── EXTRACTED TEXT ──

Short Answer 
The atmospheric pressure can be modeled using the exponential function f(x) = 14.7 (1/2)^(x/3.6), where 14.7 lb/in² is the initial pressure at sea level and the pressure halves for every 3.6 miles ascended. This function allows us to calculate atmospheric pressure at various altitudes.
Step 1: Understand the Exponential Function
The general formula for modeling atmospheric pressure is the exponential function: f(x) = ab^x, where a represents the initial value and b is the growth rate. In this scenario, at sea level (0 miles), the atmospheric pressure is 14.7 lb/in². This value serves as the initial pressure for our function.
Step 2: Determine the Growth Rate
As I climb above sea level, the pressure reduces by half for every 3.6 miles ascended. Therefore, the growth factor can be calculated as (1/2)^(1/3.6). This adjustment allows us to model how quickly pressure decreases with altitude. The function now takes the form where initial pressure is 14.7 and the growth factor reflects this decline.

───

PROBLEM STATEMENT |
Check each statement against the text on modeling atmospheric pressure. For each one, answer yes if it agrees with the text or no if it does not, and quote the exact words that decide it.
1. The pressure at sea level is 14.7 lb/in².
2. The pressure halves for every 7.2 miles ascended.
3. In the general formula, a stands for the initial value.

── DATASET EXTRACT ──

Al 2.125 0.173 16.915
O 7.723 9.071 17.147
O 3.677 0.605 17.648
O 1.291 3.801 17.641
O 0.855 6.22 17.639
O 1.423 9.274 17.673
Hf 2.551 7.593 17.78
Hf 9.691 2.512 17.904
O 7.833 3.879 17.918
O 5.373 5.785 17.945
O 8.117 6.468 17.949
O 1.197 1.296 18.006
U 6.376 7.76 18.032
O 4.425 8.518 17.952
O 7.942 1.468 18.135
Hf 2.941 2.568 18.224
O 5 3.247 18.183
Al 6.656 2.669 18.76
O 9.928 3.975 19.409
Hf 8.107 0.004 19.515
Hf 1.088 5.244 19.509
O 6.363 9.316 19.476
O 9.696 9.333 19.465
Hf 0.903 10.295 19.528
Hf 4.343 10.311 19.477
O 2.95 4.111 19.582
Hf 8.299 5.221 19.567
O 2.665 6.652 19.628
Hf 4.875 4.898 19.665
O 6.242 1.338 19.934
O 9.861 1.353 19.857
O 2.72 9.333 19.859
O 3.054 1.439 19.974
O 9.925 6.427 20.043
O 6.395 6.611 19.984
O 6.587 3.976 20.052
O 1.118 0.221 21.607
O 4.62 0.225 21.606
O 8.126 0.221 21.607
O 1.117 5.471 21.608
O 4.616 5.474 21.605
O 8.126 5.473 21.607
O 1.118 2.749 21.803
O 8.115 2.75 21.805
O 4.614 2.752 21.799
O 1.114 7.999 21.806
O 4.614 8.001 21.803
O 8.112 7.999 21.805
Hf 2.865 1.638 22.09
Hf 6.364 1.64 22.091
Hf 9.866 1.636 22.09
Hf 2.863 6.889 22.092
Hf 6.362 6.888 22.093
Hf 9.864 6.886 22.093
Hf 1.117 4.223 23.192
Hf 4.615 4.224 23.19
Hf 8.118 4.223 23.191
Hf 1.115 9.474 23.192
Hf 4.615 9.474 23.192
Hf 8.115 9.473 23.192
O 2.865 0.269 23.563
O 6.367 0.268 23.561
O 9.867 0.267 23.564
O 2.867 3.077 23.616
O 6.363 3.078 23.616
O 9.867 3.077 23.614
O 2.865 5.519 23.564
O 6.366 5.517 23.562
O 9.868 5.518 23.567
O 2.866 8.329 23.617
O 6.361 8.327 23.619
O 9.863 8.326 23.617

───
── DATASET EXTRACT ──

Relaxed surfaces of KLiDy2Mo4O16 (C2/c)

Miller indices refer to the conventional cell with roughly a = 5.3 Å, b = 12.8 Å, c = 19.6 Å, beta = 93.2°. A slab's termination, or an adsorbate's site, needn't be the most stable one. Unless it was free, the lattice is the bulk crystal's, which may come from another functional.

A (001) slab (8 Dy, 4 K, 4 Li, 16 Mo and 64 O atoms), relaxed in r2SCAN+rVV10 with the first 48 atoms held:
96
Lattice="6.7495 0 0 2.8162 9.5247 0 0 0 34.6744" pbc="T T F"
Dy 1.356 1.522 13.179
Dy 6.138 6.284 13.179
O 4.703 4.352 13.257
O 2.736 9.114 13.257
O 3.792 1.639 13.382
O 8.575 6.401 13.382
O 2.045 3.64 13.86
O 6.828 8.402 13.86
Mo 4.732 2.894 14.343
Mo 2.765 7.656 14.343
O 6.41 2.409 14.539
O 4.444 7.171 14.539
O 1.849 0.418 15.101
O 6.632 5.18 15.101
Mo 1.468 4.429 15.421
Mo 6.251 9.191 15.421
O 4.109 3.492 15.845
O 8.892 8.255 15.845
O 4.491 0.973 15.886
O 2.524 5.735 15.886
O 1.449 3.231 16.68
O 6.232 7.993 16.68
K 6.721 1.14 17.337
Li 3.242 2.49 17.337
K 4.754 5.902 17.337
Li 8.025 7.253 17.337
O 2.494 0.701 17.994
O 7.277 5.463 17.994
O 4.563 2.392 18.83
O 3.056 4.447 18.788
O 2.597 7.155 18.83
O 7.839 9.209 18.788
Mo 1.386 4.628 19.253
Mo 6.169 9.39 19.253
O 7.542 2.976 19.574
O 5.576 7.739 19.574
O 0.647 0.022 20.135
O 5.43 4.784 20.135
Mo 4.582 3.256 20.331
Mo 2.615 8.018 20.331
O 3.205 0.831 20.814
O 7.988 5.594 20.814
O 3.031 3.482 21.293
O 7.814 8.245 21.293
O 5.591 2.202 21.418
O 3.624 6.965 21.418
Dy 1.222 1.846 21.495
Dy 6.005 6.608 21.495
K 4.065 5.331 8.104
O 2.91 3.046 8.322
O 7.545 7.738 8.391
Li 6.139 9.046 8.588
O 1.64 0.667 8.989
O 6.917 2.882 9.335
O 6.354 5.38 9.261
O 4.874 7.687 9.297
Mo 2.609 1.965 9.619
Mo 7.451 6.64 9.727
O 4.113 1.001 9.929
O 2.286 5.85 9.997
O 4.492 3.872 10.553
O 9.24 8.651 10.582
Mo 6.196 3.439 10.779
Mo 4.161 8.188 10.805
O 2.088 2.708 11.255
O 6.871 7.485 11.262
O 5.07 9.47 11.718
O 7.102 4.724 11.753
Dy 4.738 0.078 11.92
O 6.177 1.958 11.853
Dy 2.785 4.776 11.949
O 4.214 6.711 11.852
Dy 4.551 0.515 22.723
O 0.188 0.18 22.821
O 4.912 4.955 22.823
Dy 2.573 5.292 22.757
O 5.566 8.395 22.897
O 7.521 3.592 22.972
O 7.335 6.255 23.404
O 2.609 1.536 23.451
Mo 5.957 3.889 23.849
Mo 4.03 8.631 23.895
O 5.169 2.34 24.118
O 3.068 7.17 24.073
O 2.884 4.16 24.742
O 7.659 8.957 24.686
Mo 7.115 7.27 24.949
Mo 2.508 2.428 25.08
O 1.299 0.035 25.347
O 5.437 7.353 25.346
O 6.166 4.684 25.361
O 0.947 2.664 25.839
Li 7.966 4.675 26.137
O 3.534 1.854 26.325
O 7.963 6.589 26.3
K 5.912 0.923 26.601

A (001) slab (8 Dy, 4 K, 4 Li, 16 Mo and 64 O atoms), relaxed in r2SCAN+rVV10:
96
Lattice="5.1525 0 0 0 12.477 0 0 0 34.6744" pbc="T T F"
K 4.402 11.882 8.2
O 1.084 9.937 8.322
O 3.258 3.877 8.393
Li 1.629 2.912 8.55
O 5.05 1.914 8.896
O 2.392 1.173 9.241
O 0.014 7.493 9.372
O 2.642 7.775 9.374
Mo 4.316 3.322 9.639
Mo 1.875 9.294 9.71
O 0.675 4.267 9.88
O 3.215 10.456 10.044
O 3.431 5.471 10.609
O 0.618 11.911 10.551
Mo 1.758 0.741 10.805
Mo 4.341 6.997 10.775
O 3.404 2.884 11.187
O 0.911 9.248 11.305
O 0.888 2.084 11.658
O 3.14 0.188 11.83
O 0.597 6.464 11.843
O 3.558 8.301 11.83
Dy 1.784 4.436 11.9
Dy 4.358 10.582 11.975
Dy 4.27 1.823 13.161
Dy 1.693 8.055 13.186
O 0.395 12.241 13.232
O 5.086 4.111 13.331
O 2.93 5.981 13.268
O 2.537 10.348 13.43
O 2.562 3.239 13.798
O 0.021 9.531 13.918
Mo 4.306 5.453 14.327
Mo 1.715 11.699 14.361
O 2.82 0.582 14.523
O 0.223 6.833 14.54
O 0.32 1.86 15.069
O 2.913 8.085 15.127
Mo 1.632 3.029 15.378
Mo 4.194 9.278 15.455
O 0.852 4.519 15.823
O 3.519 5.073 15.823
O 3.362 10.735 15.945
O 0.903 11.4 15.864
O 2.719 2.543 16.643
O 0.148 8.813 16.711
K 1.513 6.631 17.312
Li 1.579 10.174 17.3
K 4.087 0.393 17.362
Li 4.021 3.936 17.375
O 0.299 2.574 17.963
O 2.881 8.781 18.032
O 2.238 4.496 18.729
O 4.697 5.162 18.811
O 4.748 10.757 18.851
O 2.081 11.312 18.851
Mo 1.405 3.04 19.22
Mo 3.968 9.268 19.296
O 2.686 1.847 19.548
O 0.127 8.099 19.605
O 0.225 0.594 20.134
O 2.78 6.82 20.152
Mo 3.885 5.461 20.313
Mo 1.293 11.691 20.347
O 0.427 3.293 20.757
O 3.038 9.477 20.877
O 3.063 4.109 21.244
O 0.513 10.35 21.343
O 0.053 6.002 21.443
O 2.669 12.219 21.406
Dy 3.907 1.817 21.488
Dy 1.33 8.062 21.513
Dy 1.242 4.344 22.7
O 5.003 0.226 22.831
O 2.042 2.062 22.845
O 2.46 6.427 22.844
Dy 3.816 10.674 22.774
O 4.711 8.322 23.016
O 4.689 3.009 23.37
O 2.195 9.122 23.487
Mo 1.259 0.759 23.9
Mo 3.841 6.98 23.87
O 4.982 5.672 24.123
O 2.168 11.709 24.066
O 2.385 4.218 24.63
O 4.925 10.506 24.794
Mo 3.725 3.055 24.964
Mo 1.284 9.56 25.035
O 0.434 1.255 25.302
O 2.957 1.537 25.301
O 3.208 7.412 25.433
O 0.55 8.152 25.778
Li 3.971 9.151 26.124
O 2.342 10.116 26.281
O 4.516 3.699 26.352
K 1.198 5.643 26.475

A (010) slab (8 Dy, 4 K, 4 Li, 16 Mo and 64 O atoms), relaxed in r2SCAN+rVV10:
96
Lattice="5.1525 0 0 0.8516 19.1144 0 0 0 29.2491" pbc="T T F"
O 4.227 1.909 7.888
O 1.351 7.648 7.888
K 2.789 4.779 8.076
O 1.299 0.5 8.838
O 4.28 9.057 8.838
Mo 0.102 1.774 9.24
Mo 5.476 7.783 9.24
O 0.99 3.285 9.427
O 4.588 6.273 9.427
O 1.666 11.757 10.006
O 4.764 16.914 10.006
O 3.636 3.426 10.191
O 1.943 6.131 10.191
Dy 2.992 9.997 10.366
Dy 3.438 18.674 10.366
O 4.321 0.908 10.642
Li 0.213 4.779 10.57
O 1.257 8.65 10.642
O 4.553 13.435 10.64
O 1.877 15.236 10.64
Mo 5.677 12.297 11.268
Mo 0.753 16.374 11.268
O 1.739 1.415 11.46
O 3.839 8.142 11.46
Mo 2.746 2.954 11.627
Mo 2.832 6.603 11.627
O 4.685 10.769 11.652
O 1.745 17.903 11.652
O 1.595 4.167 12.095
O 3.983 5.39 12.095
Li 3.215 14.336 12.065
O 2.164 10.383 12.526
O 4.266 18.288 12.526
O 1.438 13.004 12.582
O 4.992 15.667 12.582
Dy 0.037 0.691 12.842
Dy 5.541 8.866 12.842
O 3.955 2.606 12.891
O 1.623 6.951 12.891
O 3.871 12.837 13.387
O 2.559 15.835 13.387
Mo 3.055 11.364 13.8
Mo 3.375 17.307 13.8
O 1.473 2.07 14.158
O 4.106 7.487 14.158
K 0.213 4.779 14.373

───
── DATASET EXTRACT ──

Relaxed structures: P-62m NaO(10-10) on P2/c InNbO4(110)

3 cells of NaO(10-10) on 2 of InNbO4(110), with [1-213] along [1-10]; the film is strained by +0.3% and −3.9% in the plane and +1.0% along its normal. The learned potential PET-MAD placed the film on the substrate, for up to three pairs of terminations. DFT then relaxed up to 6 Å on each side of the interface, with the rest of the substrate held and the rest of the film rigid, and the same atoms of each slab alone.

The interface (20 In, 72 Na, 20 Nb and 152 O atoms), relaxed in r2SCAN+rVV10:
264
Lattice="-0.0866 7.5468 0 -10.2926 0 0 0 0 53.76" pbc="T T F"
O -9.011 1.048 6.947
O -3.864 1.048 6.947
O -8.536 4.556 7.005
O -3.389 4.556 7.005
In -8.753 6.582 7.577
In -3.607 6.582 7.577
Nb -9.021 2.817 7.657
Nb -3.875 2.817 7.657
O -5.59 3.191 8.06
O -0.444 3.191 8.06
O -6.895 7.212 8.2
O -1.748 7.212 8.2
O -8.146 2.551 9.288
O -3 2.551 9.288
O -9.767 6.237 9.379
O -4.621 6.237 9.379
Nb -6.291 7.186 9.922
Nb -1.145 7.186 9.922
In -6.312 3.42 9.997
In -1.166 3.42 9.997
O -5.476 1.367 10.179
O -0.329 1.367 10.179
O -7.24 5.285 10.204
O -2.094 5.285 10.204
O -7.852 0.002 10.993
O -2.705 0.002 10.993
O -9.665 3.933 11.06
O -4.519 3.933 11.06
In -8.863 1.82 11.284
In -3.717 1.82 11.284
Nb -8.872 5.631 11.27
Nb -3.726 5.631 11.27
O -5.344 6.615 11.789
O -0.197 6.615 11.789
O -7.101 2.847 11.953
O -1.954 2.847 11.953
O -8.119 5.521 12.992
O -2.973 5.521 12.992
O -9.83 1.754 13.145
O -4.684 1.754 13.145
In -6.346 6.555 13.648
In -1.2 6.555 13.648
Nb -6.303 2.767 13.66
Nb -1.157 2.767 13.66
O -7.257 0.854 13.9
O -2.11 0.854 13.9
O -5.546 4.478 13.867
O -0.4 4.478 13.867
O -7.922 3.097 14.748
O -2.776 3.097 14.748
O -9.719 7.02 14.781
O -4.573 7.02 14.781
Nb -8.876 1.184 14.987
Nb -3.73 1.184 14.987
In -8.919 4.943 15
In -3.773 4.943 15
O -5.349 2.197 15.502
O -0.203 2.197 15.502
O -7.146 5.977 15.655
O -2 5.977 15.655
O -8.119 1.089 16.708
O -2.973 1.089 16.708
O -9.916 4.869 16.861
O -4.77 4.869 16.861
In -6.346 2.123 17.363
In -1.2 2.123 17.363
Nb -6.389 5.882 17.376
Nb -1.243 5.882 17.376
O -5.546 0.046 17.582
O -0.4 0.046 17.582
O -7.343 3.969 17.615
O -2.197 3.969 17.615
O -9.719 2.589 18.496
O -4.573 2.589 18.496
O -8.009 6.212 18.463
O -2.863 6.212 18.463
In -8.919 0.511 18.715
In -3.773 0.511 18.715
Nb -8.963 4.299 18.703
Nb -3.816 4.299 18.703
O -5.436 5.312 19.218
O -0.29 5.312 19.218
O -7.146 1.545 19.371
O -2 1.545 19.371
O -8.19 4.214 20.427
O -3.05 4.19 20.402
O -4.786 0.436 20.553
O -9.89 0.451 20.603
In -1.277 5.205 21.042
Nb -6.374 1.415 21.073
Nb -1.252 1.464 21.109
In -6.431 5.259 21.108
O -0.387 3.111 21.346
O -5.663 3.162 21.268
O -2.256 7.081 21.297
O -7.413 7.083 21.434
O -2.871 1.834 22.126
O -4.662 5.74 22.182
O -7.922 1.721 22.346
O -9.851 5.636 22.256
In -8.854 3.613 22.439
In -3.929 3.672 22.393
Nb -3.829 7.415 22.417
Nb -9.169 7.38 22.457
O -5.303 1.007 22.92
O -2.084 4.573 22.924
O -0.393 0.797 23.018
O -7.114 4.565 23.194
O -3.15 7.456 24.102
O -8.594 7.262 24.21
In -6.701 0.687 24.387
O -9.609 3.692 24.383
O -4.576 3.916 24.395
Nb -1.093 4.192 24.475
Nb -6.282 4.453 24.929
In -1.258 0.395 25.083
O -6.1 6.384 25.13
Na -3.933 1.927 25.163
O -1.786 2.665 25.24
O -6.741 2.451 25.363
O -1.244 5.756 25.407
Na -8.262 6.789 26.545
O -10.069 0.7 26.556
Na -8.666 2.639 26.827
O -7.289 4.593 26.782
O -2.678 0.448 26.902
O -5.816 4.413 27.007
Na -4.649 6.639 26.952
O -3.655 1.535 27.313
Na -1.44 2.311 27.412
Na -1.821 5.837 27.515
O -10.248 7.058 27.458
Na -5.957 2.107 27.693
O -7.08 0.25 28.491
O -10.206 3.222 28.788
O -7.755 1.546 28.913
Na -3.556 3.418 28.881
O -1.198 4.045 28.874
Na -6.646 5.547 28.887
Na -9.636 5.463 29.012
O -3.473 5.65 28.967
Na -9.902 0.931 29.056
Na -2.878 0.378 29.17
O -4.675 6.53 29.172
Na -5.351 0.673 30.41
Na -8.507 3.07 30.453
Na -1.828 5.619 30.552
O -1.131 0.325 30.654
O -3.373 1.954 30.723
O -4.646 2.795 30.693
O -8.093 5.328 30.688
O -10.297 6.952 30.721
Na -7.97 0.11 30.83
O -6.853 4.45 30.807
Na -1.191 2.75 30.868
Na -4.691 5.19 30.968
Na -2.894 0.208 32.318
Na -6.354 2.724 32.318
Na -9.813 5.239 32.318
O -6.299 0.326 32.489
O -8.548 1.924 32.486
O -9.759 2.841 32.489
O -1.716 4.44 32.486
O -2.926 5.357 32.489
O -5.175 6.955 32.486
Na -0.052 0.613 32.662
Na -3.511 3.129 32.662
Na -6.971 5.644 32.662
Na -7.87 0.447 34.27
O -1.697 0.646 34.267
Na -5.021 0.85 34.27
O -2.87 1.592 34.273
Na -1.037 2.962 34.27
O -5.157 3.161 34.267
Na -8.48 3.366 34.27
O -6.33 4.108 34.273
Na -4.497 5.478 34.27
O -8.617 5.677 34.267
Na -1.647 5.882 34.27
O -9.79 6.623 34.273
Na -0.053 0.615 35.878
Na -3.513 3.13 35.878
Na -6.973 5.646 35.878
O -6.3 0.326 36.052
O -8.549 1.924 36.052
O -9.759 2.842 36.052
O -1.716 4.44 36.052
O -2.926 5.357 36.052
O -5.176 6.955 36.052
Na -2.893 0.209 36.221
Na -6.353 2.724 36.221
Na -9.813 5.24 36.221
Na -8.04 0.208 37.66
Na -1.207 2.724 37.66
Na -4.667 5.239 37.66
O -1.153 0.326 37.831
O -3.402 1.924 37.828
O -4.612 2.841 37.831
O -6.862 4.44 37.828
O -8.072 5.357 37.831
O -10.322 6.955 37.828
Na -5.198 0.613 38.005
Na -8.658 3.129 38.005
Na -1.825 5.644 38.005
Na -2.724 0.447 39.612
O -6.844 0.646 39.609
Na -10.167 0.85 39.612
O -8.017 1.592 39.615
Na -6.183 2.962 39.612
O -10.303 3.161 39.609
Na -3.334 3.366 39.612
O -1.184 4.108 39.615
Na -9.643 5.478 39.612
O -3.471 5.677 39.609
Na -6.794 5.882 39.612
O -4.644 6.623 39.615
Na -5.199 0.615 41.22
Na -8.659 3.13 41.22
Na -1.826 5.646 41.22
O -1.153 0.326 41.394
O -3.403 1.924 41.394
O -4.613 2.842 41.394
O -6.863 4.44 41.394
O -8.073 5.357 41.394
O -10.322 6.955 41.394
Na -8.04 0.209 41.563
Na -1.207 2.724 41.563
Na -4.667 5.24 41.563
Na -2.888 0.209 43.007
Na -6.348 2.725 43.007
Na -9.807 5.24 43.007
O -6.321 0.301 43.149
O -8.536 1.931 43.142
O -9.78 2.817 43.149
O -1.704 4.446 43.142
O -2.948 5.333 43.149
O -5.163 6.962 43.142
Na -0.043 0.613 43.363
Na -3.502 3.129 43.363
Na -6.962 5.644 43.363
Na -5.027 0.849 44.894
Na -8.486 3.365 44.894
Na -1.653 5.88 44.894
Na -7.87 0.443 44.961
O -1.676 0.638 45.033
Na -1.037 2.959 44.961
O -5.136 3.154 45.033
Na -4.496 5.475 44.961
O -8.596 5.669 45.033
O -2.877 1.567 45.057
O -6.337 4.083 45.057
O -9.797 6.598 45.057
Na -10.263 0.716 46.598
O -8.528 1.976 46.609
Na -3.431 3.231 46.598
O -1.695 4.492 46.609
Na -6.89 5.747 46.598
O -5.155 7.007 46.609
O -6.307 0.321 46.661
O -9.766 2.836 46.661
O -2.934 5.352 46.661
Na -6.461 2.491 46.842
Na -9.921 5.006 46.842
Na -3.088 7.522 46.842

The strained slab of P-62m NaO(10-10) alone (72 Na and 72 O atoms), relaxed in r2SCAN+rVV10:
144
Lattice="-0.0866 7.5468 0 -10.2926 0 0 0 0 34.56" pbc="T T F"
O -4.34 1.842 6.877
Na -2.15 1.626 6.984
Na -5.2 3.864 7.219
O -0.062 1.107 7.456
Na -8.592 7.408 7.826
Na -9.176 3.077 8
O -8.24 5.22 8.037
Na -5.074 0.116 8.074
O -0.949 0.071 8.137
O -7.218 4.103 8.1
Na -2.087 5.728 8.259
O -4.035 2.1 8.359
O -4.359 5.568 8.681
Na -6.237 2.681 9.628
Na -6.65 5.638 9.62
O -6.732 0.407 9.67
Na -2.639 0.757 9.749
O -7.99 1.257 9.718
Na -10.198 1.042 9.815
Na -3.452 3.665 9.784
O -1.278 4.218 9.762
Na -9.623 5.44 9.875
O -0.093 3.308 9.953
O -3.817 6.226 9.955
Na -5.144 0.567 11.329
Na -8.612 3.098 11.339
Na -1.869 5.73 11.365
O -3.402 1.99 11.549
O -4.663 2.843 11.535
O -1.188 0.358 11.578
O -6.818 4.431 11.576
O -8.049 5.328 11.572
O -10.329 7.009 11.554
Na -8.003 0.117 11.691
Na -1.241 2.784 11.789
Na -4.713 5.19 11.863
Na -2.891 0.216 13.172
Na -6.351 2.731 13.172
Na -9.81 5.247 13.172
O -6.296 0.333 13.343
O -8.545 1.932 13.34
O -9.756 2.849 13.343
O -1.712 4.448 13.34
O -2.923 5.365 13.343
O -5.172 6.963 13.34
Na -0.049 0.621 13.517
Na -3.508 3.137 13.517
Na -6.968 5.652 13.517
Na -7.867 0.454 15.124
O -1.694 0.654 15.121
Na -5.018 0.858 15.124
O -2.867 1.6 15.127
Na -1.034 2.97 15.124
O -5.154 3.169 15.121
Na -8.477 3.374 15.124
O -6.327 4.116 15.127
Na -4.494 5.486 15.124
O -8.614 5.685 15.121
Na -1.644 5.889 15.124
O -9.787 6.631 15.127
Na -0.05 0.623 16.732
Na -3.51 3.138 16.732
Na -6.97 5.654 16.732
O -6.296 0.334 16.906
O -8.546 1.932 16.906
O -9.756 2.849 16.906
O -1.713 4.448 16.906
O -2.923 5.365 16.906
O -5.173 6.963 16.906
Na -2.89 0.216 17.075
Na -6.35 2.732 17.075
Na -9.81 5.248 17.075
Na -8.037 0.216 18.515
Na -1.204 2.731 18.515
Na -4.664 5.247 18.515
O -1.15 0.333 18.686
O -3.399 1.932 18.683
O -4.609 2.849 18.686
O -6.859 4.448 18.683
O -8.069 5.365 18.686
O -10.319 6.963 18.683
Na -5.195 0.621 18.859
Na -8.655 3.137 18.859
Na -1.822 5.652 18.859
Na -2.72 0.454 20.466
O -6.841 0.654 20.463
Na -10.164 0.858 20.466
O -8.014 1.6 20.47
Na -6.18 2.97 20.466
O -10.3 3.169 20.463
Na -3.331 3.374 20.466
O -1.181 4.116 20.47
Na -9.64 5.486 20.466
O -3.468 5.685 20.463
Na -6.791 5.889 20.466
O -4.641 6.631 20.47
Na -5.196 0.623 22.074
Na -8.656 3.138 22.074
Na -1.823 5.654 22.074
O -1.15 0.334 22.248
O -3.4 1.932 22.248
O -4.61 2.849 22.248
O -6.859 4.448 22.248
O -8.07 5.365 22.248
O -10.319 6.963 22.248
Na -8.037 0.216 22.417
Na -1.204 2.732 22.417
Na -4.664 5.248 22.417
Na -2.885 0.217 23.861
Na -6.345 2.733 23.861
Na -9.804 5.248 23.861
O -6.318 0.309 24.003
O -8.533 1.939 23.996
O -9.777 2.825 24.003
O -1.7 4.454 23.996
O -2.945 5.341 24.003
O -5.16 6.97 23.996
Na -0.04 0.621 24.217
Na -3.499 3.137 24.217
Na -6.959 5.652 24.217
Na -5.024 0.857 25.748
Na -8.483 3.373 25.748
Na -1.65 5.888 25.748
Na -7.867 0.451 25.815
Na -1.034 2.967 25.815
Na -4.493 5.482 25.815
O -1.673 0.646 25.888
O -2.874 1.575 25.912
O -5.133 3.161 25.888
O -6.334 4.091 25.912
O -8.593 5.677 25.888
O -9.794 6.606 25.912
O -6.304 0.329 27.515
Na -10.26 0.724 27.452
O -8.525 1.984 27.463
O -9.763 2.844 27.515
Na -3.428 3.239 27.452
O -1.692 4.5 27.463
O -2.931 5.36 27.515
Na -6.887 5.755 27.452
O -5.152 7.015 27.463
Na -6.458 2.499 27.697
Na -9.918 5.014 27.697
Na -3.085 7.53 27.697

───

RESPONSE |
1. Yes: "at sea level (0 miles), the atmospheric pressure is 14.7 lb/in²"
2. No: "the pressure halves for every 3.6 miles ascended"
3. Yes: "a represents the initial value"